The Plot (from Goodreads):
Haley McGee is in debt. The solution? A yard sale of gifts from her ex-boyfriends.
But when it comes to pricing, she gets stuck. Surely the ways we invest in our romantic relationships should be reflected in the price. But how? Is the mixtape from your first love worth more than the vintage typewriter from a philanderer? Does sitting on an X-Acto knife wedged between seats on a bus to see the boyfriend you lost your virginity to increase or decrease the value of the necklace he gave you? Should you be compensated for the miserable times or do they render an item worthless?
Haley decides to gamble on a larger payout. She interviews her exes and enlists the help of a mathematician to create a formula–with eighty-six variables–for the cost of love. As she’s searching for answers, the one that got away reappears with a new proposition.
Female desire, heartbreak and the chance for integrity in the aftermath of both are held up in this whipsmart, original and daringly candid memoir. As Haley McGee interrogates her romantic triumphs and failures with unflinching detail and hilarity, her exquisite prose elevates this all too human conundrum: Is love worth it?
Thank you to the author for a gifted copy of this book in exchange for an honest review.

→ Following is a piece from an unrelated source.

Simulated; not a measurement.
{"formula": "Ca11Zn6Sb12", "space_group": "C2/m", "property": "Mössbauer parameters", "of": {"nucleus": "121Sb"}, "method": {"name": "r²SCAN+rVV10", "program": "dft", "known_error": "In our tests its isomer shifts missed 16 measured ones by 0.5 mm/s on average, and its quadrupole couplings missed 83 measured ones of various elements, three of them Sb's, by 10% in the median."}, "notes": ["The parameters are for atoms at rest. Velocities are for the γ ray of 37.13 keV. The coupling is eQVzz, for the ground level's tabulated quadrupole moment Q of −543 mb (Stone, IAEA, INDC(NDS)-0833, 2021). A site's number counts its element's sites in the structure's order.", "The isomer shift is against InSb, from the density at the nucleus by a straight line that is fitted to the measured shifts of 16 sites. In our tests that line put InSb itself at +0.47 mm/s, and not at zero. How well it ranks similar crystals hasn't been tested.", "Spin–orbit coupling is left out, which can move the gradients at and beside Sb. In our tests it moved some heavy elements' by next to nothing, and Bi's in Bi₂Se₃ by over half.", "Where the asymmetry is near 1, the signs and Vzz's axis say little.", "The remaining notes are on the crystal's structure and ground state.", "The ground state's band edges weren't searched for again with spin–orbit coupling, so its gap with that may be too wide. The ground state's two gaps alone don't show whether spin–orbit coupling has inverted the bands.", "With spin–orbit coupling a gap in r²SCAN+rVV10 is usually too narrow, unless the bands are inverted, so it needn't be nearer the real one than the gap without."], "caution": "The crystal's structure or ground state is in some doubt; see the notes after the results.", "structure": {"cell": {"a": 31.09, "b": 4.494, "c": 11.941, "beta": 109.8}, "sites": [["Ca", "2a", 0, 0, 0], ["Ca", "4i", 0.019, 0, 0.6801], ["Ca", "4i", 0.1151, 0, 0.5063], ["Ca", "4i", 0.1261, 0, 0.0181], ["Ca", "4i", 0.2006, 0, 0.342], ["Ca", "4i", 0.2789, 0, 0.1344], ["Zn", "4i", 0.2171, 0, 0.672], ["Zn", "4i", 0.4009, 0, 0.2571], ["Zn", "4i", 0.4537, 0, 0.7547], ["Sb", "4i", 0.0886, 0, 0.233], ["Sb", "4i", 0.1478, 0, 0.7828], ["Sb", "4i", 0.2946, 0, 0.863], ["Sb", "4i", 0.308, 0, 0.465], ["Sb", "4i", 0.4535, 0, 0.118], ["Sb", "4i", 0.4549, 0, 0.4993]], "relaxed_in": "r²SCAN+rVV10", "starting_structure": "a guess, made by putting other elements into another crystal's structure, and relaxing or resizing it with learned potentials"}, "values": {"sites": {"Sb1": {"isomer_shift_mm_per_s": 1.22, "quadrupole_coupling_mm_per_s": 8.72, "Vzz_1e21_V_per_m2": -19.9, "asymmetry": 0.36, "Vzz_axis": "at 89° to its shortest bond (to Zn)"}, "Sb2": {"isomer_shift_mm_per_s": 1.26, "quadrupole_coupling_mm_per_s": 7.58, "Vzz_1e21_V_per_m2": -17.3, "asymmetry": 0.16, "Vzz_axis": "at 80° to its shortest bond (to Zn)"}, "Sb3": {"isomer_shift_mm_per_s": 1.31, "quadrupole_coupling_mm_per_s": -7.22, "Vzz_1e21_V_per_m2": 16.5, "asymmetry": 0.46, "Vzz_axis": "towards a neighbouring Zn"}, "Sb4": {"isomer_shift_mm_per_s": 1.15, "quadrupole_coupling_mm_per_s": 7.58, "Vzz_1e21_V_per_m2": -17.3, "asymmetry": 0.43, "Vzz_axis": "at 89° to its shortest bond (to Zn)"}, "Sb5": {"isomer_shift_mm_per_s": 1.2, "quadrupole_coupling_mm_per_s": 7.73, "Vzz_1e21_V_per_m2": -17.6, "asymmetry": 0.7, "Vzz_axis": "along b"}, "Sb6": {"isomer_shift_mm_per_s": 0.53, "quadrupole_coupling_mm_per_s": -14.98, "Vzz_1e21_V_per_m2": 34.2, "asymmetry": 0.82, "Vzz_axis": "along a (towards a neighbouring Sb)"}}, "mean_isomer_shift_mm_per_s": 1.11}, "ground_state": {"method": "r²SCAN+rVV10", "program": "dft", "energy_above_hull_meV_per_atom": 0, "magnetic_order": "none"}, "notes_on_the_results": {"notes": ["By Löwdin's projections, Sb1's valence shell holds 1.66 s and 4.33 p electrons, of which the p orbital along the axis of Vzz holds 1.53 electrons, and the two across it 1.40 each on average; Sb5's valence shell holds 1.64 s and 4.32 p electrons, of which the p orbital along the axis of Vzz holds 1.50 electrons, and the two across it 1.41 each on average; Sb6's valence shell holds 1.62 s and 4.00 p electrons, of which the p orbital along the axis of Vzz holds 1.03 electrons, and the two across it 1.49 each on average. These counts move charge from anions to cations, so they compare only between sites with like neighbours, and to about 0.03 electron. In our tests such counts followed large changes of a gradient, but not always those of about 10%. In a few test crystals an s electron was worth about −19 mm/s of shift, and a p electron +1.", "The remaining notes are on the crystal's structure and ground state.", "In r²SCAN+rVV10, a gap as narrow as this crystal's is often half the real one, or less."]}, "run_times": {"this_property": ["r²SCAN+rVV10 single point with electric field gradients (29 atoms, 48 k-points): 57 s on 16 vCPUs (Intel Xeon).", "r²SCAN+rVV10 single point (29 atoms, 48 k-points): 71 s on 16 vCPUs (Intel Xeon).", "Together these used 34 vCPU-minutes."]}}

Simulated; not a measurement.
{"formula": "GeP7", "space_group": "P2_1/c", "property": "Seebeck coefficient against doping and temperature", "of": {"carriers": "electrons"}, "method": {"name": "Boltzmann equation at a constant relaxation time, on r²SCAN's bands with spin–orbit coupling", "program": "The DFT code and BoltzTraP2 26.3.1", "known_error": "In our tests on 18 doped crystals with gaps under 1 eV in r²SCAN, it missed 76 measured coefficients by 24 μV/K in the median, and nine in ten by under 100."}, "notes": ["BoltzTraP2 interpolated the bands from 362 k-points that symmetry leaves distinct, and misses further points near the edges by about 3 meV.", "Each mass is that of one parabolic band with as many electrons and the same conductivity or Seebeck coefficient. Those are of the electrons alone, and count the undoped crystal's own among them.", "The values without an axis are for grains of all orientations side by side. In so low a symmetry the axes are the conductivity's principal ones, which are found anew at each doping and temperature.", "While one sign of carrier conducts, the coefficient depends on how the relaxation time changes with energy, and not on its length. The second set of values has scattering in proportion to the density of states, which in doped crystals missed measurements by more, nearly always falling short, and sometimes had the wrong sign.", "The highest power factor is sought among the dopings of 10¹⁷ to 10²¹ per cm³ that give the coefficient the carriers' own sign, and leave the Fermi level within 0.5 eV of the gap.", "Doping only moves the Fermi level in the static crystal's bands, which is crude at 10²¹ per cm³. Phonon drag and polarons are left out, and whether the crystal can be so doped or so heated isn't calculated."], "caution": "Some of these results are doubtful; see the notes after them.", "structure": {"cell": {"a": 9.705, "b": 6.571, "c": 12.711, "beta": 121.2}, "sites": [["Ge", "4e", 0.151, 0.0618, 0.3932], ["P", "4e", 0.0437, 0.0733, 0.8192], ["P", "4e", 0.0539, 0.0949, 0.0839], ["P", "4e", 0.2722, 0.597, 0.4083], ["P", "4e", 0.2871, 0.564, 0.6868], ["P", "4e", 0.3618, 0.0652, 0.803], ["P", "4e", 0.3832, 0.1098, 0.3606], ["P", "4e", 0.3968, 0.0801, 0.0886]], "relaxed_in": "r²SCAN", "starting_structure": "a guess, made by putting other elements into another crystal's structure, and relaxing or resizing it with learned potentials"}, "values": {"net_doping_per_cm3": [1e+18, 1e+19, 1e+20, 1e+21], "seebeck_coefficient_microvolt_per_K": {"300 K": [-563, -366, -178, -58], "600 K": [-649, -460, -266, -105], "900 K": [-94, -476, -318, -138]}, "seebeck_coefficient_with_scattering_by_density_of_states_microvolt_per_K": {"300 K": [-506, -310, -129, -16], "600 K": [-563, -398, -205, -51], "900 K": [284, -321, -256, -85]}, "seebeck_coefficient_by_axis_microvolt_per_K": {"best conducting": {"300 K": [-577, -380, -194, -70], "600 K": [-673, -480, -286, -118], "900 K": [142, -512, -334, -148]}, "second": {"300 K": [-556, -358, -167, -33], "600 K": [-620, -435, -240, -80], "900 K": [-262, -416, -292, -118]}, "third": {"300 K": [-553, -356, -169, -59], "600 K": [-645, -455, -262, -103], "900 K": [-254, -478, -314, -135]}}, "conductivity_over_relaxation_time_1e18_per_ohm_m_s": {"300 K": [0.038, 0.38, 3.6, 25], "600 K": [0.031, 0.3, 2.9, 23], "900 K": [0.088, 0.26, 2.4, 20]}, "conductivity_over_relaxation_time_by_axis_1e18_per_ohm_m_s": {"best conducting": {"300 K": [0.044, 0.44, 4.4, 39], "600 K": [0.041, 0.41, 4.0, 36], "900 K": [0.11, 0.38, 3.6, 33]}, "second": {"300 K": [0.042, 0.42, 3.9, 18], "600 K": [0.03, 0.29, 2.7, 17], "900 K": [0.1, 0.23, 2.0, 14]}, "third": {"300 K": [0.028, 0.28, 2.5, 16], "600 K": [0.021, 0.21, 2.0, 15], "900 K": [0.052, 0.17, 1.6, 13]}}, "undoped_seebeck_coefficient_microvolt_per_K": {"600 K": 100, "900 K": 94}, "undoped_seebeck_coefficient_with_scattering_by_density_of_states_microvolt_per_K": {"600 K": 511, "900 K": 366}, "undoped_seebeck_coefficient_by_axis_microvolt_per_K": {"best conducting": {"600 K": 309, "900 K": 296}, "second": {"600 K": 15, "900 K": -45}, "third": {"600 K": -245, "900 K": -154}}, "undoped_conductivity_over_relaxation_time_1e18_per_ohm_m_s": {"600 K": 0.0043, "900 K": 0.09}, "undoped_conductivity_over_relaxation_time_by_axis_1e18_per_ohm_m_s": {"best conducting": {"600 K": 0.0059, "900 K": 0.13}, "second": {"600 K": 0.0048, "900 K": 0.098}, "third": {"600 K": 0.0023, "900 K": 0.047}}, "undoped_carriers_of_each_sign_per_cm3": {"600 K": 5.8e+16, "900 K": 1.4e+18}, "fermi_level_above_the_conduction_band_bottom_eV": {"300 K": [-0.11, -0.05, 0.03, 0.17], "600 K": [-0.27, -0.15, -0.03, 0.15], "900 K": [-0.42, -0.29, -0.11, 0.12]}, "conductivity_mass_in_electron_masses": {"300 K": [0.74, 0.74, 0.78, 1.1], "600 K": [0.93, 0.93, 0.97, 1.2], "900 K": [1.1, 1.1, 1.2, 1.4]}, "seebeck_mass_in_electron_masses": {"300 K": [1.7, 1.7, 1.7, 2.0], "600 K": [1.8, 1.8, 1.8, 1.9], "900 K": [1.8, 1.8, 1.8, 1.8]}, "highest_power_factor_over_relaxation_time_1e10_W_per_m_K2_s": {"300 K": 12, "600 K": 28, "900 K": 40}, "doping_at_that_power_factor_per_cm3": {"300 K": 1e+20, "600 K": 5e+20, "900 K": 7e+20}, "seebeck_coefficient_at_that_power_factor_microvolt_per_K": {"300 K": -156, "600 K": -152, "900 K": -168}, "gap_of_these_bands_eV": 0.77}, "ground_state": {"method": "r²SCAN", "program": "dft", "energy_above_hull_meV_per_atom": 64, "magnetic_order": "none"}, "notes_on_the_results": {"notes": ["The undoped crystal's own electrons and holes change the coefficient by 10 μV/K or more up to 10¹⁹ per cm³ at 900 K, and the second set's often at heavier doping and lower temperature too. Those values hang on the gap, and on giving electrons and holes the same relaxation time. r²SCAN usually makes a gap too narrow. HSE06 gives these bands a gap of 1.12 eV.", "The bands have a gap of 0.77 eV, against a gap of 0.77 eV without spin–orbit coupling.", "Within 0.3 eV of their bottom, the conduction bands have minima at a point near k = (0.08, 0.35, −0.33) (4 valleys), at a point near k = (0, 0.2, 0) (2 valleys, 0.16 eV higher), at the zone-boundary point k = (0, 0.5, 0.5) (one valley, shared by 2 bands, 0.19 eV higher) and at a point near k = (0.08, 0, 0.17) (2 valleys, 0.20 eV higher). Here k is in the reciprocal axes of the conventional cell. Valleys with a barrier of under 15 meV between them count as one.", "The undoped values hang on the gap, and the coefficient above all on the assumption that electrons and holes have the same relaxation time. At 600 K they hold only for a perfect crystal, since a real one's defects can outnumber so few carriers. At 300 K the gap is too wide for the sums to give them.", "The remaining notes are on the crystal's structure and ground state.", "At its size, the gap in r²SCAN is typically 20 to 40% too narrow, by our tests, and can be under half the real one."]}, "run_times": {"this_property": ["r²SCAN+SOC single point with band energies, 5 runs (32 atoms, 32 k-points): from 31 s (bands at 9 k-points) to 4.9 min (bands at 145 k-points) on 16 vCPUs (Intel Xeon), summing to 12 min.", "BoltzTraP2, band interpolation and Boltzmann transport (32 atoms, 20 bands, 362 irreducible k-points): 10 s on 4 vCPUs (AMD EPYC).", "BoltzTraP2, band interpolation and search for valleys (32 atoms, 20 bands, 362 irreducible k-points): 7 s on 4 vCPUs (AMD EPYC).", "Together these used 3.3 vCPU-hours."]}}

This book was so creative and so fun to read. I love reading about bad dates, so I was instantly hooked by the blurb when Haley reached out to offer me a copy.
The Ex-Boyfriend Yard Sale felt like a conversation with a friend. I really liked the author’s voice and writing style, and felt like I was inside the story. It was so honest and straightforward and didn’t gloss over some of the uglier parts of life (like getting panic diarrhea after reading an upsetting message!). It must have taken a lot of bravery to portray herself so honestly.
The passages about Haley’s relationships, past and present, were my favorite parts to read. I especially liked reading about her relationship with T, although I was rooting for her to dump him the whole time. All of the relationships were written about in a very funny, candid way, and it just goes to show how often you can look back on a past relationship and laugh at yourself for how seriously you took it.
I loved the charts, diagrams, and handwritten equations to help illustrate the math that Haley and Gemma were working on. I will say that the math could have been a little less dumbed down. I think some of the prose could have been smoother if the author didn’t take the time, for example, to explain what a median and an outlier are, or how to solve a linear equation. People who are good at math know that stuff already, and people who don’t care about math would likely skim those paragraphs either way.
After reading the book, I would certainly want to see Haley’s show to see this story come to life. Her writing makes her seem like she would be hilarious in person!
Pick this book up if you’re looking for a lighthearted memoir about the trials of dating. This book is certainly relatable, and very worth the read.
QOTD: Have you kept anything from your exes? I have a couple of gifts that are more useful than they were sentimental, and I suppose some pictures are stored somewhere because I never delete pictures. Everything attached to memories got Marie Kondo’d along the way.